Question

\[\int_{- \frac{\pi}{2}}^\frac{\pi}{2} \left( 2\sin\left| x \right| + \cos\left| x \right| \right)dx\]

Answer 1

Consider

\[f\left( x \right) = 2\sin\left| x \right| + \cos\left| x \right|\]

Now,

\[f\left( - x \right) = 2\sin\left| - x \right| + \cos\left| - x \right| = 2\sin\left| x \right| + \cos\left| x \right| = f\left( x \right)\]

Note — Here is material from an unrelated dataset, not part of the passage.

0.5, 1.0, 0.4155], ["C", 0.6667, 0.3333, 0.4155], ["C", 0.8333, 0.6667, 0.4155], ["C", 0.8333, 0.1667, 0.4155], ["Si", 1.0, 0.5, 0.3746], ["Si", 0.1667, 0.8333, 0.3746], ["Si", 0.0, 0.0, 0.3746], ["Si", 0.1667, 0.3333, 0.3746], ["Si", 0.3333, 0.6667, 0.3746], ["Si", 0.3333, 0.1667, 0.3746], ["Si", 0.5, 0.5, 0.3746], ["Si", 0.6667, 0.8333, 0.3746], ["Si", 0.5, 1.0, 0.3746], ["Si", 0.6667, 0.3333, 0.3746], ["Si", 0.8333, 0.6667, 0.3746], ["Si", 0.8333, 0.1667, 0.3746], ["C", 0.1667, 0.6667, 0.3609], ["C", 0.3333, 0.0, 0.3609], ["C", 0.1667, 0.1667, 0.3609], ["C", 0.3333, 0.5, 0.3609], ["C", 0.5, 0.8333, 0.3609], ["C", 0.5, 0.3333, 0.3609], ["C", 0.6667, 0.6667, 0.3609], ["C", 0.8333, 0.0, 0.3609], ["C", 0.6667, 0.1667, 0.3609], ["C", 0.8333, 0.5, 0.3609], ["C", 0.0, 0.8333, 0.3609], ["C", 0.0, 0.3333, 0.3609], ["H", 0.1667, 0.6667, 0.3378], ["H", 0.3333, 0.0, 0.3378], ["H", 0.1667, 0.1667, 0.3378], ["H", 0.3333, 0.5, 0.3378], ["H", 0.5, 0.8333, 0.3378], ["H", 0.5, 0.3333, 0.3378], ["H", 0.6667, 0.6667, 0.3378], ["H", 0.8333, 0.0, 0.3378], ["H", 0.6667, 0.1667, 0.3378], ["H", 0.8333, 0.5, 0.3378], ["H", 0.0, 0.8333, 0.3378], ["H", 0.0, 0.3333, 0.3378], ["Si", 0.9953, 0.4996, 0.9988], ["Si", 0.1679, 0.8375, 0.9987], ["Si", 0.0048, 0.0036, 0.0022], ["Si", 0.1718, 0.3348, 0.9992], ["Si", 0.3264, 0.6605, 0.0002], ["Si", 0.3354, 0.1677, 0.0014], ["Si", 0.5031, 0.5033, 0.0005], ["Si", 0.665, 0.8311, 1.0], ["Si", 0.5005, 0.9972, 0.9981], ["Si", 0.6668, 0.3288, 0.9997], ["Si", 0.8332, 0.67,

\[\therefore \int_{- \frac{\pi}{2}}^\frac{\pi}{2} \left( 2\sin\left| x \right| + \cos\left| x \right| \right)dx\]
\[ = 2 \int_0^\frac{\pi}{2} \left( 2\sin\left| x \right| + \cos\left| x \right| \right)dx ................\left[ \int_{- a}^a f\left( x \right)dx = \begin{cases}2 \int_0^a f\left( x \right)dx, & \text{if }f\left( - x \right) = f\left( x \right) \\ 0, & \text{if }f\left( - x \right) = - f\left( x \right)\end{cases} \right]\]
\[ = 2 \int_0^\frac{\pi}{2} \left( 2\sin x + \cos x \right)dx ......................\left[ \left| x \right| = \begin{cases}x, & \text{if }x \geq 0 \\ - x, & \text{if }x < 0\end{cases} \right]\]
\[ = 4 \int_0^\frac{\pi}{2} \sin x\ dx + 2 \int_0^\frac{\pi}{2} \cos x\ dx\]

\[= \left.4 \times \left( - \cos x \right)\right|_0^\frac{\pi}{2} + \left.2 \times \sin x\right|_0^\frac{\pi}{2} \]
\[ = - 4\left( \cos\frac{\pi}{2} - \cos0 \right) + 2\left( \sin\frac{\pi}{2} - \sin0 \right)\]
\[ = - 4\left( 0 - 1 \right) + 2\left( 1 - 0 \right)\]
\[ = 4 + 2\]
\[ = 6\]